I had an impulsive moment and bought something called a Fuji GW690II, aka the Texas Leica – because it is a large camera compared to a slr. It is a little battered and light sealing needs replacing. But I didn’t think I had much to lose with the pricing. This is a 120 format camera. The Hasselblad takes 6×6 format and other medium formats take 6×6 or 6×7 frames. This takes 6×9 frames, which means each roll of 120 takes only 8 frames.

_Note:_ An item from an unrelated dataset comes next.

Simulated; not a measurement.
{"material": "amorphous Al₄₆Pb₂₃Ge₁₆Zr₁₅ oxide", "nominal_atomic_percent": {"Al": 18.11, "Ge": 6.3, "O": 60.63, "Pb": 9.06, "Zr": 5.91}, "how_its_cells_were_made": "The learned potential PET-MAD-S 1.6 cooled 6 melts of about 100 atoms (starting temperature 3300 to 3700 K) at 72 to 82 K/ps, with its pressure corrected to DFT's, to 45% of their starting temperature, and then to 300 K in a few ps. VASP, in r²SCAN+rVV10 without spin, then relaxed each glass's atoms and volume at 0 K. Springs kept the hot anions from pairing. So fast a quench leaves more disorder than a real glass has, and the composition may really crystallise or unmix.", "cell": "Number 1 of 6. One cell's values scatter about the glass's.", "atoms_in_the_cell": {"Al": 18, "Ge": 6, "O": 60, "Pb": 9, "Zr": 6}, "structure": {"method": "A learned potential's quench, last relaxed in r²SCAN+rVV10 by our DFT code.", "cubic_cell_side_angstrom": 11.128, "positions_angstrom": {"Al": [[0.92, 9.9, 7.28], [10.41, 6.77, 4.2], [1.42, 0.91, 9.67], [10.93, 10.09, 4.44], [0.11, 9.6, 10.33], [3.79, 7.44, 1.56], [3.63, 10.25, 8.24], [5.71, 6.74, 8.45], [8.16, 10.15, 9.3], [6.17, 9.31, 6.59], [3.5, 5.42, 10.0], [0.97, 8.59, 2.38], [2.98, 3.14, 5.16], [7.51, 0.82, 7.52], [1.09, 4.55, 5.87], [8.0, 10.14, 1.14], [1.17, 6.41, 11.06], [9.81, 7.45, 9.34]], "Ge": [[9.43, 8.45, 6.51], [4.43, 4.47, 2.52], [4.97, 0.92, 6.07], [2.88, 2.25, 1.19], [9.79, 7.54, 1.35], [5.61, 8.87, 10.64]], "O": [[4.53, 9.73, 9.63], [9.22, 6.87, 10.96], [0.54, 6.97, 1.58], [10.43, 2.25, 1.17], [2.86, 4.62, 6.17], [8.41, 8.61, 1.88], [4.45, 1.49, 1.48], [4.23, 3.78, 4.11], [0.46, 3.95, 7.37], [0.74, 10.75, 5.78], [4.68, 4.2, 10.34], [0.2, 4.88, 0.15], [0.44, 5.75, 4.87], [2.48, 2.16, 10.64], [1.23, 3.05, 4.91], [0.01, 2.12, 9.49], [4.45, 6.21, 2.66], [2.96, 3.97, 1.66], [3.0, 6.58, 0.22], [1.0, 11.0, 0.0], [4.04, 6.31, 8.59], [4.73, 10.41, 6.77], [9.82, 11.12, 3.4], [11.02, 8.45, 7.18], [6.76, 5.69, 5.55], [7.23, 10.17, 7.76], [2.72, 8.52, 2.39], [6.89, 5.41, 8.39], [9.57, 9.23, 9.69], [1.05, 10.32, 3.06], [9.15, 7.03, 5.44], [1.77, 5.37, 9.53], [7.02, 10.97, 2.3], [6.24, 7.42, 9.97], [5.95, 1.66, 7.36], [7.07, 9.93, 10.72], [5.83, 0.8, 4.58], [2.47, 9.13, 7.6], [9.28, 0.04, 0.51], [8.93, 3.9, 6.35], [6.83, 9.38, 4.97], [8.49, 7.8, 7.85], [9.36, 9.81, 5.44], [5.11, 8.53, 1.12], [8.25, 1.1, 5.99], [1.77, 1.45, 2.26], [5.63, 7.77, 7.05], [10.86, 9.16, 1.09], [3.43, 1.6, 5.79], [0.5, 10.63, 8.81], [9.42, 6.4, 2.76], [11.09, 8.35, 3.89], [7.35, 2.2, 0.24], [10.02, 5.89, 8.47], [6.0, 3.9, 2.07], [0.52, 7.78, 9.97], [8.44, 0.78, 9.01], [9.08, 3.77, 9.88], [2.9, 0.65, 8.64], [7.89, 2.05, 3.4]], "Pb": [[4.72, 2.02, 9.77], [4.52, 6.19, 5.44], [3.23, 10.78, 3.22], [10.76, 1.97, 6.42], [7.22, 4.98, 10.71], [1.91, 6.88, 7.7], [0.07, 4.14, 2.22], [7.05, 3.25, 5.18], [7.18, 7.41, 3.6]], "Zr": [[8.33, 5.62, 7.0], [11.04, 0.38, 1.71], [7.89, 0.02, 4.28], [9.26, 1.92, 10.61], [6.51, 1.89, 1.97], [11.04, 4.24, 9.31]]}}, "density": {"method": "The volume that VASP's r²SCAN+rVV10 gave after the learned potential's quench.", "known_error": "It was 4% from the measured density (root mean square) in 45 oxide glasses and dense films.", "g_per_cm3": 5.17}, "thermal_conductivity": {"method": "Calculated by the harmonic theory of Allen and Feldman, in r²SCAN+rVV10 without spin, by our plane-wave PAW DFT code. That relaxed the cell's atoms again at its volume, to 0.003 eV/Å, and found its force constants by perturbation theory, at 500 eV and Γ. They were interpolated to 4×4×4 wavevectors, with the long-ranged forces of the Born charges. A mode's diffusivity sums its couplings to the others by the heat flux, and we gave that sum's delta function a Gaussian's standard deviation of 1.2 meV, which is four spacings of the lower half of the modes. The modes have Bose–Einstein statistics, and the structure is frozen at every temperature. Anharmonicity, the long free paths of sound waves, any electrons' heat and a film's interfaces are left out.", "known_error": "It usually reads low, and it failed its check on films. For about 55 bulk oxide glasses at room temperature, it gave a median 0.8 of the measured value, and 0.65 to 1.1 for eight in ten. About a quarter of those were measured as diffusivities, which we multiplied by our own heat capacities. For 19 oxide and nitride films the median was 0.8 too, but that range was 0.5 to 1.6, and it predicted the changes between one laboratory's films no better than assuming none. In–Zn and In–Ga–Zn oxides read 0.45 to 0.75, and no oxide of Hf or Zr could be checked. Other temperatures are nearly unchecked, and the cold values can be much lower still, as Si₃N₄'s was at 100 K.", "at_300_k_w_per_m_k": 0.705, "along_x_y_and_z_at_300_k_w_per_m_k": [0.727, 0.662, 0.727], "by_temperature_w_per_m_k": {"100 K": 0.336, "150 K": 0.479, "200 K": 0.581, "250 K": 0.654, "300 K": 0.705, "400 K": 0.771, "500 K": 0.808, "600 K": 0.83}}, "dielectric_response": {"method": "Perturbation theory in r²SCAN+rVV10 by our DFT code, on a shifted 2×2×2 mesh, with the ions' part from the harmonic modes at Γ. One soft mode can dominate that part in a cell.", "known_error": "These weren't themselves checked against measurements. In 356 oxide cells both constants were a median 2% above those of a method in VASP, whose static constant erred by about 25% against measured oxides. That one was 1.6 to 1.8 times too high for five of nine films with much La or Zr, and only 0.4 to 0.6 of the four highest measured constants, those of Nb₂O₅, SrTa₂O₆, LaLuO₃ and a bismuth borate.", "electronic_dielectric_constant": 3.62, "static_dielectric_constant": 16.2, "mean_born_charges_e": {"Al": 2.81, "Ge": 3.31, "O": -2.11, "Pb": 3.0, "Zr": 4.86}}, "run_times": ["r²SCAN+rVV10 relaxation, perturbation theory with a field and Allen–Feldman sums in our DFT code (99 atoms): 476 s on 16 vCPUs (AMD EPYC)."]}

The camera is completely manual with no metering. I see this being a positive because I don’t have to worry about any electronics rotting out or dead batteries. It is clad in plastic but it is a little heavy with some sort of metal framing on the inside. But using it was not so bad. Everything is extra large. If it was painted yellow, you would mistaken it for a toy. I metered it using a free light meter app on the phone. In that mid day sun, it was very hard to read the screen. I just set it at F8 and 1/250 and didn’t bother changing.
I also bought some slide film Fuji Velvia rolls. They were expired and were selling at $7 each. I forgot development and scan would set me back another $27 (the normal negative film would cost me $12 or so for scan and develop) and not every shop does it. I had to wait another week for it to be outsourced. I had to skimp on lunch that week.
It sat in the cupboard for a little while and I finally decided to try it out during lunch. I once again decided to play tourist around Circular Quay. I was amazed with how sharp this camera is. You can’t tell from these low grade web pictures but trust me the lens is sharp. We are normally taught that taking photos during the mid day sun is not ideal but I am also happy with the result from Velvia.
This photo is looking towards the west from Observatory Hill, a short walk on the west side of the harbour bridge. That side of Sydney used to be a shipping terminal wharf and tall structure is the control tower for the freight ships. The wharfs are finally being developed and they will destroy the control tower soon. It is too small to be commercially viable as an observation deck and when it was built in the 70’s it was not built to last.
This side of Sydney head is still undeveloped and underdeveloped. Most of those houses were built from the 20s and even earlier back to the 1800s.
Observatory Hill is a nice and quiet spot for a picnic lunch and lots of weddings take place there.
I was unhappy with this shot because the face ended up in shadow.
I was walking back to work and saw them coming down the street with one last shot. I liked the way they dressed. The focusing on the camera is the rangefinder type, meaning you see 2 overlapping images in the middle of the frame and they come into focus when you match the images up. It was my first time using this type of focusing and they were quickly walking off the centre so I was not sure if they would stay in focus. One more stride from them and I wouldn’t have fired the shutter. They faces are overexposed but this ended up being my favourite of all the shots.